Your objective: Restate word for word the lines of the data below, from the first through the one that has "r2SCAN meta-GGA run on Al3PdSr".

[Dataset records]
"""
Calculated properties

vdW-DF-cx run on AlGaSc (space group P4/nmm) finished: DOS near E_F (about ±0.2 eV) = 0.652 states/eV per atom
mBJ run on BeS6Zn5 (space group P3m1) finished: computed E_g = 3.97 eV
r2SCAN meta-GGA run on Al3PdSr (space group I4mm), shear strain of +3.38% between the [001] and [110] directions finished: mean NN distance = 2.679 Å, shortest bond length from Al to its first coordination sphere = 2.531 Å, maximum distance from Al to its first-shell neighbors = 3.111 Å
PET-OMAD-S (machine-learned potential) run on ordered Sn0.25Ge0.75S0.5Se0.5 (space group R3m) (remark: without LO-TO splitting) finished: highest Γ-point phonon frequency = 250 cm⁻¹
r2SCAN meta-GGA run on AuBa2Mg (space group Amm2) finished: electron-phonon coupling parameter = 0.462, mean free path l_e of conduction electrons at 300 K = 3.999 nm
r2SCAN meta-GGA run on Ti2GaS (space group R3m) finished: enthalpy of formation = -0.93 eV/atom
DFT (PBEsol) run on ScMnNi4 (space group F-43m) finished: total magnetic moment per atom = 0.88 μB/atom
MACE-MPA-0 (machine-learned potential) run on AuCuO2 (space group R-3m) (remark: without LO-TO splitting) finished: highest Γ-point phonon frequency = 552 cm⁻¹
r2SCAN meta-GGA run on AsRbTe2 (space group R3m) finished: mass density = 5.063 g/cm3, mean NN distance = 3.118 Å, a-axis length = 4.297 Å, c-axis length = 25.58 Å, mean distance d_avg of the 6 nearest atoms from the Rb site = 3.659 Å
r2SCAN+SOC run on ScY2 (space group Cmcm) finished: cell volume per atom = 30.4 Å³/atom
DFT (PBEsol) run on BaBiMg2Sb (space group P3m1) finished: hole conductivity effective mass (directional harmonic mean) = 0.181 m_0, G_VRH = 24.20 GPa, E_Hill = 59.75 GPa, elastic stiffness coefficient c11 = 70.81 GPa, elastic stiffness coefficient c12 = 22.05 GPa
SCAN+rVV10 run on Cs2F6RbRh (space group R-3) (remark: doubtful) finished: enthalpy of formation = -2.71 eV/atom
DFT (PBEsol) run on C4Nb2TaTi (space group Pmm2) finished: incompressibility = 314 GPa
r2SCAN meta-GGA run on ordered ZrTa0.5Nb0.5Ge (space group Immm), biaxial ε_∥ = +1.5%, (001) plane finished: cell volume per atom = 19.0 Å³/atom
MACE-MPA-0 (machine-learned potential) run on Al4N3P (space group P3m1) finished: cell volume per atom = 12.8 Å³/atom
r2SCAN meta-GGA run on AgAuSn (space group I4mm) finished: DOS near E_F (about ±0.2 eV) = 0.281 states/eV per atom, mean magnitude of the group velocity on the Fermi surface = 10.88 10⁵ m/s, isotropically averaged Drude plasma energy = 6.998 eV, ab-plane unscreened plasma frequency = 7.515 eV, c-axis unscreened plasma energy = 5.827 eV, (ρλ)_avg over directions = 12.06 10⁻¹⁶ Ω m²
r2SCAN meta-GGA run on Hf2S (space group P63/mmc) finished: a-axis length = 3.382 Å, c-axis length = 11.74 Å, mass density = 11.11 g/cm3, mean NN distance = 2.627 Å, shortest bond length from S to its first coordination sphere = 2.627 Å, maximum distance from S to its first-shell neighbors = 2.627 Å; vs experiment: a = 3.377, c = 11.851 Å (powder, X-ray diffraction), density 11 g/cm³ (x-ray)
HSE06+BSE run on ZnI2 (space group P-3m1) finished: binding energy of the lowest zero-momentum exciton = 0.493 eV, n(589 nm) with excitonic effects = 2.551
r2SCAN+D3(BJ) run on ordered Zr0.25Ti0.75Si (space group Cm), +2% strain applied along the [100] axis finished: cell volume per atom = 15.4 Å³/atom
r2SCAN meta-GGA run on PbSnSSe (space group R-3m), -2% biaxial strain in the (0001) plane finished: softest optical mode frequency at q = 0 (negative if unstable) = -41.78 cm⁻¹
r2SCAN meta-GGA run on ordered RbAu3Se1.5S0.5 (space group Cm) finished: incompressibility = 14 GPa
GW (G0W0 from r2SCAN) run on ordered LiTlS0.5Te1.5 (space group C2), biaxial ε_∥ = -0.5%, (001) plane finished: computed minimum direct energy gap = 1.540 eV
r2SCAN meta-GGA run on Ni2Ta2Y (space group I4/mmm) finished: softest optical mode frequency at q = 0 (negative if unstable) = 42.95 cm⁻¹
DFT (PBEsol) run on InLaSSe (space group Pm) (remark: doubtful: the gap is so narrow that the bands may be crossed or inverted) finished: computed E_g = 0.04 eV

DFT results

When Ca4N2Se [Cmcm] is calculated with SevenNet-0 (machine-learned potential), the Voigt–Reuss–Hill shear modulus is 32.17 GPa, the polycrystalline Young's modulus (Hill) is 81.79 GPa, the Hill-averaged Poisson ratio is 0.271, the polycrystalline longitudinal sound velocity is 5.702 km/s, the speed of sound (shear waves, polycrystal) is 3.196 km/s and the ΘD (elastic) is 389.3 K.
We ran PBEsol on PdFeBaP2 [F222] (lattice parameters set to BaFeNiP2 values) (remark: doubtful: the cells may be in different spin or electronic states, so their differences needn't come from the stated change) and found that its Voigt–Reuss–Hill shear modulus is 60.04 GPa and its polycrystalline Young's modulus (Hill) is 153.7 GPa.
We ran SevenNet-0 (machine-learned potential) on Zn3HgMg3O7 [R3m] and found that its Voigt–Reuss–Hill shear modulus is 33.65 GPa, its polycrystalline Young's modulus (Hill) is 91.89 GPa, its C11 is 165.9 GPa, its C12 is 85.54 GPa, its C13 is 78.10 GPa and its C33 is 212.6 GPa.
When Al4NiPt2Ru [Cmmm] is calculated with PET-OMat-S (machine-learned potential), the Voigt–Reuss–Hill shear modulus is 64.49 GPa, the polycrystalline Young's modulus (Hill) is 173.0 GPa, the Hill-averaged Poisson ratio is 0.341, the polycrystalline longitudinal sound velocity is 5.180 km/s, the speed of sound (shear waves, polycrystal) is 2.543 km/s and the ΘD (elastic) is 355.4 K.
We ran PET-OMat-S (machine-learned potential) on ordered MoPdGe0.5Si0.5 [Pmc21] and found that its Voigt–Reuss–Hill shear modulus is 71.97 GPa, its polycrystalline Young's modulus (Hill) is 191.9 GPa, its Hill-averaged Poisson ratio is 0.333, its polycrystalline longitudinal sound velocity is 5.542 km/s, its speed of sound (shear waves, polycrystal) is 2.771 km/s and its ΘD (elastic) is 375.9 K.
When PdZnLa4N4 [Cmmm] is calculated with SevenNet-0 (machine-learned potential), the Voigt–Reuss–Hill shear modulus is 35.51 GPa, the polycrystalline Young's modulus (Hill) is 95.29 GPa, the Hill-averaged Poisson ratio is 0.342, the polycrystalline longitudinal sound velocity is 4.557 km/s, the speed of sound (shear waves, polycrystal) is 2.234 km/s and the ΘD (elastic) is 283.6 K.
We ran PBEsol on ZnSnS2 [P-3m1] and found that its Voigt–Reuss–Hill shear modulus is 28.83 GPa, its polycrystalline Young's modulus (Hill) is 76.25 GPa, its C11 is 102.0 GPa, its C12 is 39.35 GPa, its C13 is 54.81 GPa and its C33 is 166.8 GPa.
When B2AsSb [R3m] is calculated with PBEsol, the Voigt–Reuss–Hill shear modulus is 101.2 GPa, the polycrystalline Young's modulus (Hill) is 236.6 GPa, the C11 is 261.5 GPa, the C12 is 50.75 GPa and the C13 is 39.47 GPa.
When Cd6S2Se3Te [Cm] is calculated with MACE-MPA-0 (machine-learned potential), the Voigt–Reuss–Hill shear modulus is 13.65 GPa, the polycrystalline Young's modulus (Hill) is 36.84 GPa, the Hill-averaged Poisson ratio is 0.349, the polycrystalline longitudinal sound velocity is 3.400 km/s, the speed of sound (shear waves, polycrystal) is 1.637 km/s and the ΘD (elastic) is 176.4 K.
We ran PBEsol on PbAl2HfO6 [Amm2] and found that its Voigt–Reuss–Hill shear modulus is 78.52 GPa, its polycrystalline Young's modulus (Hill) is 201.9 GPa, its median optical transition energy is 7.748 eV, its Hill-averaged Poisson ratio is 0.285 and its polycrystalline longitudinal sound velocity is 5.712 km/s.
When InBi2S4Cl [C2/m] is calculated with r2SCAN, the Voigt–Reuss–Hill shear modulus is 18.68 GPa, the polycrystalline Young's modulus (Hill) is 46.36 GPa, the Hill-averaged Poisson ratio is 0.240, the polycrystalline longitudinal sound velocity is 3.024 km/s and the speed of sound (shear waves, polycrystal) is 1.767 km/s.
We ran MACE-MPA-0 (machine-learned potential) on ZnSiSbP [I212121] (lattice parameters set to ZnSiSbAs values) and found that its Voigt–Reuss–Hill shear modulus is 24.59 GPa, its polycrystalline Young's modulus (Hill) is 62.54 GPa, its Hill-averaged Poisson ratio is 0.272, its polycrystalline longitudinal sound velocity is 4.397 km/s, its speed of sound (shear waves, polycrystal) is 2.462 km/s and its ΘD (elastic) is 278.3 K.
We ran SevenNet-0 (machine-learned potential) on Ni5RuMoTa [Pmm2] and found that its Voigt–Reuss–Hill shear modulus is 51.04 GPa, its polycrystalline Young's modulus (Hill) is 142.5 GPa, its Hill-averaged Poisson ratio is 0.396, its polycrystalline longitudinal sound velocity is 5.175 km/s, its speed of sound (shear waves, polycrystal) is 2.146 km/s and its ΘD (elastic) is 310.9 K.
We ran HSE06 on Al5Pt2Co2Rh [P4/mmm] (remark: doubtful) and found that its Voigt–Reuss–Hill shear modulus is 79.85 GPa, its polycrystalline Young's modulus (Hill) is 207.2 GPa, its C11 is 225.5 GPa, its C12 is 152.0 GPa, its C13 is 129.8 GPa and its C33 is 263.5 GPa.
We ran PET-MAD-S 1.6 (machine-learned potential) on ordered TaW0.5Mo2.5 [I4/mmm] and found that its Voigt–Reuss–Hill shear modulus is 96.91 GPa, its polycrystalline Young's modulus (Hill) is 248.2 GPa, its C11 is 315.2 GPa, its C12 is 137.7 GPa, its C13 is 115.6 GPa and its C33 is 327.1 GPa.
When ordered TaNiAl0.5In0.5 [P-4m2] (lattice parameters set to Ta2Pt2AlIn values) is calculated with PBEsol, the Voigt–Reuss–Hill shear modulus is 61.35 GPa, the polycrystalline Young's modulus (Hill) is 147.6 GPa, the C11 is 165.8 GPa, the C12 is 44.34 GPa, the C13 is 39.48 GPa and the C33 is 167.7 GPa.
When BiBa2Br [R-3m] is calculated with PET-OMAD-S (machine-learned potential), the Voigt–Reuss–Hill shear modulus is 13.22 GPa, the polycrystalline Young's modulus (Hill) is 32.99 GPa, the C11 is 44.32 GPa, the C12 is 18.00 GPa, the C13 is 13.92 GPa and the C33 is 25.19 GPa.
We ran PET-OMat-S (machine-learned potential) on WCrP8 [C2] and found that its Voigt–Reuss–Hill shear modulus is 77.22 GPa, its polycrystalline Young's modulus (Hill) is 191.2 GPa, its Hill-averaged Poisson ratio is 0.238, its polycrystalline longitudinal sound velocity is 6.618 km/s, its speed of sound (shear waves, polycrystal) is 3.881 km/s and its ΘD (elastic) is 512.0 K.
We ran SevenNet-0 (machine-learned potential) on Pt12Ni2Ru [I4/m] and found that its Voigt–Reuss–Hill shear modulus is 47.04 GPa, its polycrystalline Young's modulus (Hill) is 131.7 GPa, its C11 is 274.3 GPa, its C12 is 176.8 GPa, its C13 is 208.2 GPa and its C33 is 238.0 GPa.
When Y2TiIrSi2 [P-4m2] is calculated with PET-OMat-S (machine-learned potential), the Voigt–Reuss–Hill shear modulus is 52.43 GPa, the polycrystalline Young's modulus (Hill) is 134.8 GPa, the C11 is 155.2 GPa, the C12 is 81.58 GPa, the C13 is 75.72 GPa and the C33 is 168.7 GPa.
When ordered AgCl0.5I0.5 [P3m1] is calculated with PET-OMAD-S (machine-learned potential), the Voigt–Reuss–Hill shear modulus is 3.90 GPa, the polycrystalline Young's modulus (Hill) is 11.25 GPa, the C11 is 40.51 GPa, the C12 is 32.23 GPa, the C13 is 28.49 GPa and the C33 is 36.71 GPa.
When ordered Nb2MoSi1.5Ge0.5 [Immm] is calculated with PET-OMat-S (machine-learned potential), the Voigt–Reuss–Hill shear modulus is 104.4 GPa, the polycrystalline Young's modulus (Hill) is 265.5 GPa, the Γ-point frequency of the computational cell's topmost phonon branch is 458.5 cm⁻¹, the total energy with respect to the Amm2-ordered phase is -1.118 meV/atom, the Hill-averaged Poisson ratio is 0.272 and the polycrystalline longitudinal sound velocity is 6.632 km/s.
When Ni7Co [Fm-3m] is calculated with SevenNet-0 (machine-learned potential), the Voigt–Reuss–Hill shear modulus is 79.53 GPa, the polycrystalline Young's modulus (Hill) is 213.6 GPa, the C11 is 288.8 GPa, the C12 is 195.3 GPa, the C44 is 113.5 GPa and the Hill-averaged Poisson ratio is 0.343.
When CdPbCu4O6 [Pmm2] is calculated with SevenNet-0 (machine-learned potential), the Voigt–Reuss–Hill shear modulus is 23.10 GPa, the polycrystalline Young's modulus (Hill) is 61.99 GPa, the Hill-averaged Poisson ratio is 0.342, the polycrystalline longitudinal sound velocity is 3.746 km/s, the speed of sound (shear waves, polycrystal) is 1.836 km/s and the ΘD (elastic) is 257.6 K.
"""
Written reply:
Calculated properties

vdW-DF-cx run on AlGaSc (space group P4/nmm) finished: DOS near E_F (about ±0.2 eV) = 0.652 states/eV per atom
mBJ run on BeS6Zn5 (space group P3m1) finished: computed E_g = 3.97 eV
r2SCAN meta-GGA run on Al3PdSr (space group I4mm), shear strain of +3.38% between the [001] and [110] directions finished: mean NN distance = 2.679 Å, shortest bond length from Al to its first coordination sphere = 2.531 Å, maximum distance from Al to its first-shell neighbors = 3.111 Å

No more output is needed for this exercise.